I read a book this summer by Emma Cline called "The Girls," and I'd taken a picture of a passage that really resounded with me.  In regards to time, she wrote "it was a gift.  What did I do with it?  Life didn't accumulate as I'd once imagined.  I graduated from boarding school, two years of college.  Persisted through the blank decade in Los Angeles.  I buried first my mother, then my father.  His hair gone wispy as a child's.  I paid bills and bought groceries and got my eyes checked while the days crumbled away like debris from a cliff face.  Life a continuous backing away from the edge."

So without further adieu, may I present...

THE SEVEN YEAR ANNIVERSARY FOR
MUSINGS OF A
SELF-PROCLAIMED AUTHOR

Seven years ago when I started this blog seems like it was a world apart from me as I am now.  I'd been prone to writing pieces that were just... bleh.  Frustrated in one because I couldn't find inspiration, lamenting my inability in another to tell Jeff Kivi that I had a crush on him (ruh-oh, the truth comes out!), and whining because I couldn't turn my mind off at night.  Then it turned to writing about a great date, subsequently a failed relationship, and then I kicked off what this blog would truly be with the mission of 26 Golden Things.

Parallels could be drawn between then and now... there was a lot of heartbreak between the words, bits of raw honesty that I was so afraid to put to paper back then.  I grew more comfortable sharing that over the years, and I only say comfortable in the sense that I was more and more honest about it and how things affected me.  Cutting through the baloney and not hiding behind the "I'm okay!" attitude I once did.  I almost revel in that honesty now.  There's nothing to be lost from honesty, only gained, and I ride that bike quite well.  So far removed from friends and family back home, one starts to feel removed from an old life in general.  And that removal makes me increasingly feel that I've got nothing to hide.  It's liberating and scary at the same time.

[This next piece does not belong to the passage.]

that runs downhill from the gas if there is one, and otherwise the lowest, preferring those without side reactions. Each saddle has a negative curvature in DFT, and was followed down on both sides. A lower path, or another reaction altogether, may exist. Any barrier between the gas and the path's start wasn't searched for in DFT. Beside those counts, a second search from 24 new starts, with another learned potential, offered DFT one further path. The path that is given came from it. The lowest product was also sought by a second search, from new starts. Products were only sought at the bonds that have a relay nearby.", "clusters": "A value “on a cluster” is the slab's in HSE06-D3(BJ), plus the named method's less HSE06-D3(BJ)'s on H13FN4OSi3, which is cut from each structure around the reacting atoms, with H on its 9 cut bonds. A gas is its own cluster. Those runs are PySCF's, all-electron and scalar-relativistic (X2C), with density fitting and no counterpoise correction. The functionals are in x2c-TZVPPall with added diffuse functions, and the VV10 and rVV10 terms are evaluated on densities that were converged without them. CCSD(T) is on restricted Hartree–Fock orbitals in x2c-TZVPPall, with a frozen core, and without the empty natural orbitals that MP2 and HSE06 hardly fill. MP2 adds those orbitals and the step to x2c-QZVPPall with diffuse functions, without extrapolating. Whatever the cluster leaves out, such as most of a molecule's binding by dispersion, stays the hybrid's. As a test of the cut, the change from r²SCAN+rVV10 to HSE06-D3(BJ) in the reaction energy differs by 0.02 eV between cluster and slab, or 5% of that value. In six steps of deposition, ωB97M-V's values on a cluster lay a mean 0.07 eV (6%) from its values on the whole slab in our DFT code, mostly binding more, and 0.19 eV (25%) for one adsorption.", "zero_point_terms": "They are harmonic, from the vibrations of 13 atoms at and around the reacting bonds, with all the others held. DFT's are from central differences of 0.03 Å, which soften the turning of an X–H, so that a free H₂'s or HF's reads up to about 200i cm⁻¹. By an estimate on 1,800 cases, that moves a zero-point term by at most 0.02 eV (about 2% of a usual barrier), and a rate by over 0.3 decades in 4% of those with rates, and by 0.9 at most."}, "known_errors": ["Where 19 saddles from the same search were set against experiments, mostly for small molecules on silicon and metals, r²SCAN+rVV10's energy from the gas was off by 0.38 eV on average (76% of their mean size), and too low in 18. Against seven measured activation energies of eliminations from silanes, halodisilanes and germanes in the gas, r²SCAN+rVV10 with zero-point terms was off by 0.18 eV on average (8%), and missed our mark on the changes between like reactions (0.28 eV off, or about 100% of their mean size). On those molecules ωB97M-V (7%) and CCSD(T) (5%) met our marks. The highest step of one atom's removal didn't predict the measured activation energies of eight whole etches of Si and SiO₂, and missed our mark. Four of those, all by halogens or their atoms, had a stage for which no path to a stable product was found, and the other four were off by 1.0 eV on average (about 80%). These checks, and any counts of repeated searches, are from calculations in our DFT code, another code. The quickest 15 of 28 steps that were searched afresh in both codes had the same outcomes, and their r²SCAN+rVV10 barriers and other energies differed by a mean 0.012 eV (about 1%), and at most 0.04 eV. The other 13 are pending.", "In a random 32 steps with a whole barrier, a harder search from another seed moved that by a mean 0.02 eV (2%), and lowered no highest saddle by over 0.05 eV. Of eight with a partial or stray path, it lowered one by 1.05 eV (75% of those barriers' mean). Of 11 with no barrier, it gave a saddle in one. Of 127 steps that were searched with several choices of relay for the proton, which can't change the reaction energy, missed lower forms made that differ by over 0.1 eV (15% of its mean size) in seven, and by over 0.4 eV in two.", "Energies are electronic ones, extrapolated to no smearing, with no zero-point, thermal or entropy terms and no spin–orbit coupling. They hold for this slab and coverage, and the slab's size wasn't varied for this case.", "The starting slab is metastable: another search found a form of it 5.17 eV a cell lower in r²SCAN+rVV10. Where a step also lets the slab relax towards such a form, its energies include that gain."], "doubts": ["Some of these results are doubtful; see the notes after them."], "reacting_bonds": {"mechanism_searched": "The reacting Si atom gains F, and the O atom from which it parts gains H. The proton goes by way of a neighbouring group of the surface, which takes it and gives up one of its own.", "site_and_mechanism": "by a relay", "bonds_to_form": ["Si85–F151", "N103–H152", "O133–H127"], "bonds_to_break": ["F151–H152", "N103–H127", "Si85–O133"]}, "outcome": "One saddle was found on the path.", "values": [{"quantity": "barrier, for a later part of the step", "definition": "The energy of the saddle less that of the adsorbed complex. The path itself starts 1.01 eV above the latter, and no barrier between those two was calculated.", "eV": {"r²SCAN+rVV10": 1.8, "CCSD(T) on a cluster": 1.99, "HSE06-D3(BJ)": 1.9, "rev-vdW-DF2": 1.76, "RPBE": 1.95, "ωB97M-V on a cluster": 1.89}, "agreement": "The slab's 3 methods with dispersion span 0.14 eV, or 8% of r²SCAN+rVV10's value.", "zero_point_term_to_add_eV": {"r²SCAN+rVV10": 0.01}}, {"quantity": "saddle's energy from the gas, for a later part of the step", "definition": "The energy of the saddle less that of the reactants apart. It's negative where the saddle lies below the gas's level.", "eV": {"r²SCAN+rVV10": 1.21, "CCSD(T) on a cluster": 1.47, "HSE06-D3(BJ)": 1.38, "rev-vdW-DF2": 1.22, "RPBE": 1.68, "ωB97M-V on a cluster": 1.37}, "agreement": "The slab's 3 methods with dispersion agree on the sign, and span 0.17 eV, or 14% of r²SCAN+rVV10's value. RPBE, without dispersion, has the same sign as r²SCAN+rVV10.", "zero_point_term_to_add_eV": {"r²SCAN+rVV10": 0.09}}, {"quantity": "reverse barrier, for a part of the step", "definition": "The energy of the saddle less that of the path's end.", "eV": {"r²SCAN+rVV10": 2.09, "CCSD(T) on a cluster": 2.24, "HSE06-D3(BJ)": 2.13, "rev-vdW-DF2": 1.99, "RPBE": 2.18, "ωB97M-V on a cluster": 2.16}, "agreement": "The slab's 3 methods with dispersion span 0.14 eV, or 7% of r²SCAN+rVV10's value.", "zero_point_term_to_add_eV": {"r²SCAN+rVV10": 0.0}}, {"quantity": "adsorption energy", "definition": "The energy of the adsorbed complex less that of the reactants apart. It's negative where the gas binds, before it reacts. Only places near the reacting sites were searched.", "eV": {"r²SCAN+rVV10": -0.59, "CCSD(T) on a cluster": -0.51, "HSE06-D3(BJ)": -0.52, "rev-vdW-DF2": -0.54, "RPBE": -0.27, "ωB97M-V on a cluster": -0.52}, "agreement": "The slab's 3 methods with dispersion agree on the sign, and span 0.07 eV, or 12% of r²SCAN+rVV10's value. RPBE, without dispersion, has the same sign as r²SCAN+rVV10.", "zero_point_term_to_add_eV": {"r²SCAN+rVV10": 0.08}}, {"quantity": "reaction energy", "definition": "The energy of the products apart less that of the reactants apart. It's negative where the step releases energy. The surface after was relaxed from this path's end, and may not be in its lowest form.", "eV": {"r²SCAN+rVV10": -0.32, "CCSD(T) on a cluster": -0.29, "HSE06-D3(BJ)": -0.26, "rev-vdW-DF2": -0.27, "RPBE": -0.41, "ωB97M-V on a cluster": -0.3}, "agreement": "The slab's 3 methods with dispersion agree on the sign, and span 0.06 eV, or 19% of r²SCAN+rVV10's value. RPBE, without dispersion, has the same sign as r²SCAN+rVV10.", "zero_point_term_to_add_eV": {"r²SCAN+rVV10": -0.01}}, {"quantity": "reaction energy before anything leaves", "definition": "The energy of the path's end less that of the reactants apart.", "eV": {"r²SCAN+rVV10": -0.88, "CCSD(T) on a cluster": -0.77, "HSE06-D3(BJ)": -0.76, "rev-vdW-DF2": -0.77, "RPBE": -0.5, "ωB97M-V on a cluster": -0.79}, "agreement": "The slab's 3 methods with dispersion agree on the sign, and span 0.12 eV, or 14% of r²SCAN+rVV10's value. RPBE, without dispersion, has the same sign as r²SCAN+rVV10.", "zero_point_term_to_add_eV": {"r²SCAN+rVV10": 0.09}}, {"quantity": "desorption energy of what leaves", "definition": "The energy of the products apart less that of the path's end. It includes the surface's relaxation afterwards, and no barrier to it was searched for.", "eV": {"r²SCAN+rVV10": 0.56, "CCSD(T) on a cluster": 0.48, "HSE06-D3(BJ)": 0.5, "rev-vdW-DF2": 0.49, "RPBE": 0.08, "ωB97M-V on a cluster": 0.49}, "agreement": "The slab's 3 methods with dispersion agree on the sign, and span 0.07 eV, or 13% of r²SCAN+rVV10's value. RPBE, without dispersion, has the same sign as r²SCAN+rVV10.", "zero_point_term_to_add_eV": {"r²SCAN+rVV10": -0.09}}], "notes": ["A separate search over sites and conformers found no product of this equation alone that lies more than 0.05 eV below this path's.", "No rate is given, since the barrier or the vibrations that were calculated don't support one."], "states": {"about": "All of these are r²SCAN+rVV10's, unless a key names another method. An atom's number is its place in the cell, and a bonded neighbour is any atom within about 1.3 times the sum of the covalent radii, which at a saddle can be a mere contact. Energies count from the surface before the step, with any arriving gas far away. An imaginary wavenumber is from DFT's curvature along a direction that the optimiser's model gave, so its size is roughly a lower limit. One under about 200 cm⁻¹ is only rough, as these forces ripple with the grid, and in tests such values were up to about 55% larger than our DFT code's. Stiff vibrations are the harmonic ones above 1300 cm⁻¹, of the atoms around the reacting bonds alone. A slab's gap and edges are those of the whole thin slab at its k-points, surface states and underside included, so they aren't the material's own. Where a molecule has no bound empty level, its LUMO is a state of its box. The dipole is the whole cell's, and is positive where its positive end is on top. Bader's charges are from VASP's smooth valence density, in basins that critic2 found, and in tests lay up to 0.23 e from those of our DFT code (about 6% of Si's, and 10% of H's). The grid alone can move an H's by 0.03 e.", "in_order": [{"state": "the surface before the step", "is": "a minimum", "lengths_Å": {"O133–H127": 2.78, "N103–H127": 1.02, "Si85–O133": 1.63}, "stiff_vibrations_per_cm": [3404, 3405, 3609], "bonded_neighbours_Å": {"Si85": "O133 1.63, N99 1.72, N94 1.72, N79 1.74", "N103": "H127 1.02, Si93 1.72, Si67 1.72", "H127": "N103 1.02", "O133": "H136 0.97, Si85 1.63"}, "bader_charges_e": {"Si85": 3.13, "N103": -2.0, "H127": 0.47, "O133": -1.49}, "gap_eV": {"r²SCAN+rVV10": 4.63, "HSE06-D3(BJ)": 5.02}, "band_edges_from_the_vacuum_eV": {"r²SCAN+rVV10": {"highest_filled": -6.62,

Last year I wrote that my goal during the seventh iteration of my blog (i.e. life) was to get back to being simply happy.  I think I've succeeded in that quest, maybe not in the way I'd have thought or even hoped, but life gets in the way sometimes.  For the most part I am happy though, and I'll take that.  Mission accomplished!

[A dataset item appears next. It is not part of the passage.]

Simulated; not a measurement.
{"material": "amorphous Ti₁O₁.₂₂N₀.₅₂ on 4H-SiC", "family": "amorphous insulators on GaN and silicon carbide", "design": {"channel": "4H-SiC", "host": "Ti", "guest": null, "share": 0.1, "nitrogen": 0.3}, "what": "one periodic stack of amorphous Ti₁O₁.₂₂N₀.₅₂ and 4H-SiC(0001), with two interfaces", "formula": "Ti37C120H24N22O53Si120", "method": "Quenched from the melt with the learned potential PET-MAD, and partly relaxed in r²SCAN with the channel's inner planes held. The barriers use this stack's line-up, HSE06 edges for the channel, and dielectric-dependent PBE0 edges for the vibrating glass. The channel is two mirrored halves, whose backs are capped with hydrogen and face each other across a gap.", "check_against_measurements": {"summary": "Barriers for holes were compared with 18 photoemission values from three groups, mostly of simple oxides on GaN. A change of insulator within one group's values was 0.63 eV off, against 1.03 eV for predicting no change, but among the metal oxides alone it was hardly better than predicting no change. Barriers for electrons failed the same check (1.6 eV off, no better than no change), and oxynitrides, the interface's own dipole and the other properties are unchecked.", "properties": {"barrier for holes": {"bar": "missed, with an error in a change of 0.63 eV, where 0.5 was allowed and predicting no change gives 1.03", "least_change_taken_as_resolved": "0.65 eV"}}, "failed": {"barrier for electrons": "an error in a change of 1.63 eV, against a bar of 0.50 and 1.60 for predicting no change"}}, "known_limit": "Against 12 measured cases on GaN and SiC, ten of this method's conduction edges were within about 0.8 eV, as often high as low. MgO's was about 3 eV too low, and that of an oxide of Al and Ti 1.5 eV too high. So a change in the barrier for electrons between insulators was no better than predicting none.", "caveats": ["By our own rule, a cell is partly crystallised if its cations' strongest Bragg peak is over half a perfect crystal's. Glassy ones have 0.15 to 0.4 of it, and some lie between.", "The hybrid's gaps of these glasses can miss those of real films by about 2 eV either way. Silica's is 9.9 eV against a measured 8.9 (Afanas'ev and Stesmans, 2000), and MgO's barriers on GaN are 2.3 eV for holes and 0.1 for electrons, against a measured 1.2 and 2.8 (Supardan and colleagues, 2019)."], "quench_ps": 13.8, "partly_crystallised": false, "strongest_bragg_peak_of_the_cations": 0.342, "barriers_ev": {"electrons": -0.769, "holes": 0.717}, "r2scan_gap_at_one_k_point_ev": 1.636, "largest_force_left_ev_angstrom": 0.101, "structure_from_learned_potential": {"lattice_angstrom": [[9.228, 5.328, 0.0], [-9.228, 5.328, 0.0], [0.0, 0.0, 43.028]], "sites_fractional": [["Si", 0.9986, 0.5036, 0.6373], ["Si", 0.1676, 0.835, 0.6363], ["Si", 0.9976, 0.001, 0.6369], ["Si", 0.1657, 0.3338, 0.6366], ["Si", 0.339, 0.6705, 0.6381], ["Si", 0.3326, 0.167, 0.6358], ["Si", 0.4967, 0.4987, 0.6353], ["Si", 0.665, 0.8399, 0.638], ["Si", 0.5024, 0.0041, 0.6373], ["Si", 0.6678, 0.3394, 0.6364], ["Si", 0.8321, 0.6715, 0.6365], ["Si", 0.835, 0.1749, 0.6378], ["C", 0.1689, 0.6676, 0.6233], ["C", 0.3347, 0.0018, 0.6224], ["C", 0.165, 0.1668, 0.6222], ["C", 0.3316, 0.5007, 0.6223], ["C", 0.5004, 0.8372, 0.6222], ["C", 0.4996, 0.3339, 0.6214], ["C", 0.6639, 0.6698, 0.6227], ["C", 0.8329, 0.005, 0.6227], ["C", 0.6677, 0.1719, 0.6225], ["C", 0.8339, 0.5057, 0.6219], ["C", 0.9998, 0.8355, 0.6222], ["C", 0.0016, 0.3377, 0.6225], ["Si", 0.1672, 0.6665, 0.5789], ["Si", 0.3338, 0.0002, 0.5784], ["Si", 0.1659, 0.1664, 0.5783], ["Si", 0.3328, 0.5002, 0.5784], ["Si", 0.5002, 0.834, 0.5786], ["Si", 0.5001, 0.3332, 0.578], ["Si", 0.6661, 0.6674, 0.5786], ["Si", 0.833, 0.001, 0.5788], ["Si", 0.6669, 0.1674, 0.5786], ["Si", 0.8335, 0.5011, 0.5783], ["Si", 0.9997, 0.8335, 0.5784], ["Si", 0.0002,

Everyone has a chapter in life they don't want to read aloud, and maybe this last year became mine.  It wasn't for fear of not wanting to broadcast anything, I just had nothing to say as I tried to figure out my situation.  I was so focused on myself, so turned inward, that the thought of writing it all down was lost on me.  I look at my house and everything I've done in the four short months since I purchased it and I'm astounded.  I'm also annoyed, because I didn't take nearly as many progress pictures as I should have, but I digress.  Life is what happens when you're not looking, and only in hindsight do I see what happened this year.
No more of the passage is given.